For
government is the ordering of the magistracies of the state; and these
the community share between themselves, either as they can attain them
by force, or according to some common equality which there is amongst
them, as poverty, wealth, or something which they both partake of.
There must therefore necessarily be as many different forms of
governments as there are different ranks in the society, arising from
the superiority of some over others, and their different situations.

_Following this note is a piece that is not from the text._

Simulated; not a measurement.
{"formula": "La3RhPd2In2Sn", "space_group": "Amm2", "property": "optical response and colour of a metal", "method": {"name": "r²SCAN", "program": "dft", "known_error": "In our tests on 21 metals, its reflectance near 633 nm missed the measured one by 4 percentage points in the median, but by 19 to 28 in copper, TiN and AuAl₂, and in an earlier test by 38 in VN."}, "notes": ["The spectrum is that of independent particles, without local fields or spin–orbit coupling. The free electrons' damping isn't calculated, but taken as 0.1 eV. The transitions between bands are smeared by 0.1 eV, and their lifetimes, which would smooth peaks and dips, are left out.", "A reflectance is a flat surface's at normal incidence, and the colour is that of its mirror reflection in daylight. They and ε are means over polarisations. The film is free-standing and has that mean ε, and the sunlight is AM1.5G. The sphere is far smaller than the wavelength, and a value for a range is a mean over photon energy. The dip is the lowest clear local minimum from 390 to 750 nm, and its place is only rough.", "r²SCAN misplaces the f levels of La, so the transitions from or to them are unreliable.", "The lowest plasmon is taken as the first energy at which ε₁ rises through zero with an ε₂ under 2, or under 5 if that zero is sharp. The strongest peak of energy loss can lie far higher. Over 8 eV ε₁ often grazes zero, so the plasmon can be many eV wide, and another zero could have counted. Its energy hasn't been tested against measurement."], "values": {"unscreened_plasma_energy_of_free_electrons_eV": 3.08, "least_unscreened_plasma_energy_over_polarisations_eV": 3.0, "polarisation_of_plasmon_and_onset": "none, as they are those of the mean ε", "lowest_plasmon_eV": 12.37, "interband_onset_eV": null, "reflectance_percent": {"450 nm": 46, "550 nm": 48, "633 nm": 49, "650 nm": 51}, "permittivity_at_633_nm": {"ε1": 0.29, "ε2": 16}, "dip_in_reflectance": {"wavelength_nm": 420, "reflectance_percent": 43}, "interband_ε2": {"0.5 eV": 58, "0.75 eV": 38, "1 eV": 30, "1.25 eV": 26, "1.5 eV": 18, "2 eV": 15, "3 eV": 12, "5 eV": 7.7}, "colour_CIELAB": {"L*": 75, "a*": -2, "b*": 2, "C*": 3}, "sunlight_absorbed_by_an_opaque_piece_percent": 46, "daylight_through_a_10_nm_film_percent": 28, "width_of_hyperbolic_range_eV": 0.0, "absorption_of_a_small_sphere_in_water_um2_per_um3": {"400 to 700 nm": 17, "700 to 1350 nm": 6.3}, "mean_interband_ε2_from_800_to_2500_nm": 32}, "structure": {"cell": {"a": 4.319, "b": 13.123, "c": 7.57}, "sites": [["La", "2a", 0, 0, 0], ["La", "4d", 0, 0.2039, 0.3827], ["Rh", "2a", 0, 0, 0.5811], ["Pd", "4e", 0.5, 0.1658, 0.0906], ["In", "4e", 0.5, 0.1196, 0.7096], ["Sn", "2b", 0.5, 0, 0.3489]], "relaxed_in": "r²SCAN", "starting_structure": "a calculated one from the Open Quantum Materials Database"}, "ground_state": {"method": "r²SCAN", "program": "dft", "energy_above_hull_meV_per_atom": 8, "magnetic_order": "none"}, "notes_on_the_results": {"notes": ["The free electrons' plasma energy is 3.08 eV (3.2 along a, 3.0 along b and 3.0 along c). The mean ε₁ first rises through zero at 1.54 eV, but with an ε₂ of 18 that is too damped to count as a plasmon. The lowest zero that is sharp, or has little loss, is the plasmon at 12.37 eV.", "The mean ε₂ of the transitions between bands is already over 1 at 0.3 eV, the lowest energy that is looked at, so no onset is given. A clear window, in which it stays under 1 just above the plasmon, is looked for only where the plasmon lies under 5 eV.", "At 633 nm, by axis, ε is −1.3 + 16i along a, 1.2 + 13i along b and 0.91 + 17i along c. Depending on the polarisation, it reflects 52% along a, 46% along b and 50% along c, a contrast of 6 points.", "The absorption of a small sphere of it in water has no strong, clear peak between 0.5 and 5 eV, but rises to 68 μm² per μm³ by 5 eV. The sphere's plasmon needs ε₁ near −3.5 and a small ε₂.", "From 0.95 eV to 1.81 eV, ε₁ is negative for one polarisation and positive for another, and that is the widest of several such stretches. But to count as hyperbolic it has to be larger in size than ε₂ in both, and no such range is 0.05 eV wide. Within that stretch it comes nearest at 1.49 eV, where ε is 5.0 + 17i along a, −3.5 + 20i along b and −5.1 + 18i along c."]}, "run_times": {"this_property": ["r²SCAN single point with independent-particle optics (9 atoms, 300 k-points, 177 bands, k·p interpolation between the k-points): 3.7 min on 4 vCPUs (AMD EPYC)."]}}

And these seem chiefly to be two, as they say, of the winds: namely,
the north and the south; and all the others are declinations from
these. And thus in politics, there is the government of the many and
the government of the few; or a democracy and an oligarchy: for an
aristocracy may be considered as a species of oligarchy, as being also
a government of the few; and what we call a free state may be
considered as a democracy: as in the winds they consider the west as
part of the north, and the east as part of the south: and thus it is
in music, according to some, who say there are only two species of it,
the Doric and the Phrygian, and all other species of composition they
call after one of these names; and many people are accustomed to
consider the nature of government in the same light; but it is both
more convenient and more correspondent to truth to distinguish
governments as I have done, into two species: one, of those which are
established upon proper principles; of which there may be one or two
sorts: the other, which includes all the different excesses of these;
so that we may compare the best form of government to the most
harmonious piece of music; the oligarchic and despotic to the more
violent tunes; and the democratic to the soft and gentle airs.